Padden: Dynamic Reserve Approach Could Doom Auction
The Expanding Opportunities for Broadcasters Coalition has revealed that its stations include eight apiece in the top two markets, stations which likely won't be giving up spectrum in the auction if the FCC tries to engineer it to reduce payments to TV station owners.
In a slide presentation on the upcoming broadcast incentive auctions for a communications policy event Tuesday in Washington, EOBC executive director Preston Padden pointed out that EOBC represents 48 MHz of spectrum in the highly congested New York and L.A. markets (each station has 6 MHz).
In the presentation in advance of the FCC's auction comment public notice—the notice was outlined to reporters last month—Padden warned that the FCC needs to improve on the calculations of starting prices for TV station spectrum.

* _EXERCISE OBJECTIVE_
In the article on the broadcast incentive auction, how much spectrum does the EOBC represent in the New York and L.A. markets?

* _SOURCE MATERIAL_
| Compound | Space group | Case | Functional | Remark | Result | experiment |
|---|---|---|---|---|---|---|
| francium potassium chloride (FrKCl2) | R-3m | (11-20) facet, d_slab = 11.7 Å | DFT-HSE06 | - | ionization potential (IP) 6.37 eV | - |
| tantalum niobium molybdenum sulfide (Ta2NbMo2S10) | Cm | two-dimensional crystal, 2-layer stack | BEEF-vdW | - | work function Φ 6.20 eV | - |
| AuCu5Zn2 | Pbam | neutral Zn vacancy, 32-atom cell, from the pure elements | PET-OMat-S (machine-learned potential) | - | ΔE_f 1.25 eV | - |
| indium gallium aluminum arsenide (In4GaAlAs6) | C222 | Pb replacing In (Pb_In) (site 1 of 2), substituted fraction x = 1/8 | DFT-PBEsol | doubtful: it relaxed to a cell whose proportions differ from the given one's by over 8% | substitution energy 1.13 eV | - |
| titanium vanadium oxide (Ti3VO8) | Immm | - | DFT-PBEsol | - | density of states within about 0.4 eV of the Fermi energy 0.307 states/eV per atom; degree of spin polarisation around E_F 79.08 %; largest atomic spin magnetic moment 0.715 μB | - |
| Ni-Sn compound NiSn4 | P4/nbm | (100) facet, d_slab = 9.4 Å | DFT-HSE06 | doubtful: it includes the strain energy of another functional's geometry | E_surf 0.65 J/m2 | - |
| cubic BaSi2 | - | Al replacing Si (Al_Si), substituted fraction x = 1/32 | DFT-r2SCAN | - | a-axis length 6.750 Å; mean dopant–neighbour distance over the 3 closest atoms 2.512 Å; lattice volume change on a per-atom basis 0.561 % | - |
| CoTeBr | Pmmn | neutral Br on the Te site (Br_Te), 24-atom simulation cell, with respect to the elemental phases | SevenNet-l3i5 (machine-learned potential) | doubtful: it includes the strain energy of another functional's geometry | ΔE_f 0.15 eV | - |
| CsHF | C2/m | Ba replacing Cs (Ba_Cs), substituted fraction x = 1/8 | DFT-PBEsol | doubtful | total spin moment per cell 0.111 μB; largest atomic spin magnetic moment 0.001 μB | - |
| TiVMo6 | P4/mmm | - | LDA (VWN) | - | density of states within about 0.4 eV of the Fermi energy 0.659 states/eV per atom | - |
| GdSI | - | P substituting for S in a sheet, 1 in 12 | DFT-PBEsol | - | a-axis length 4.190 Å; b-axis lattice constant 5.336 Å; thickness between the outermost atoms 6.710 Å; mean dopant–neighbour distance over the 4 closest atoms 2.749 Å; ΔA_atom/A_atom 0.264 % | - |
| Rh2O3(II)-type Al2O3 | - | As replacing Al (As_Al), substituted fraction x = 1/16 | r2SCAN+rVV10 | - | computed max. energy gap near E_F 4.583 eV; computed energy gap between occupied and unoccupied states 4.583 eV | undoped Al2O3 (sapphire, R-3c): band gap 9.0 eV (300 K) |
| Ag2In2S3Te | C2 | As substituting for Te, 12.5% As | BEEF-vdW | - | total spin moment per cell 1 μB; largest atomic spin magnetic moment 0.235 μB | - |
| D024 TiPt3 | - | - | vdW-DF3-opt1 | - | density of states within about 0.4 eV of the Fermi energy 0.567 states/eV per atom | - |
| Heusler NbRu2Al | - | - | SG4 | - | density of states within about 0.4 eV of the Fermi energy 0.124 states/eV per atom | - |
| Y4GeBiTe2 | P2/m | - | DFT-r2SCAN | - | Θ_D (elastic) 268.3 K | - |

* _ANSWER BELOW_
48 MHz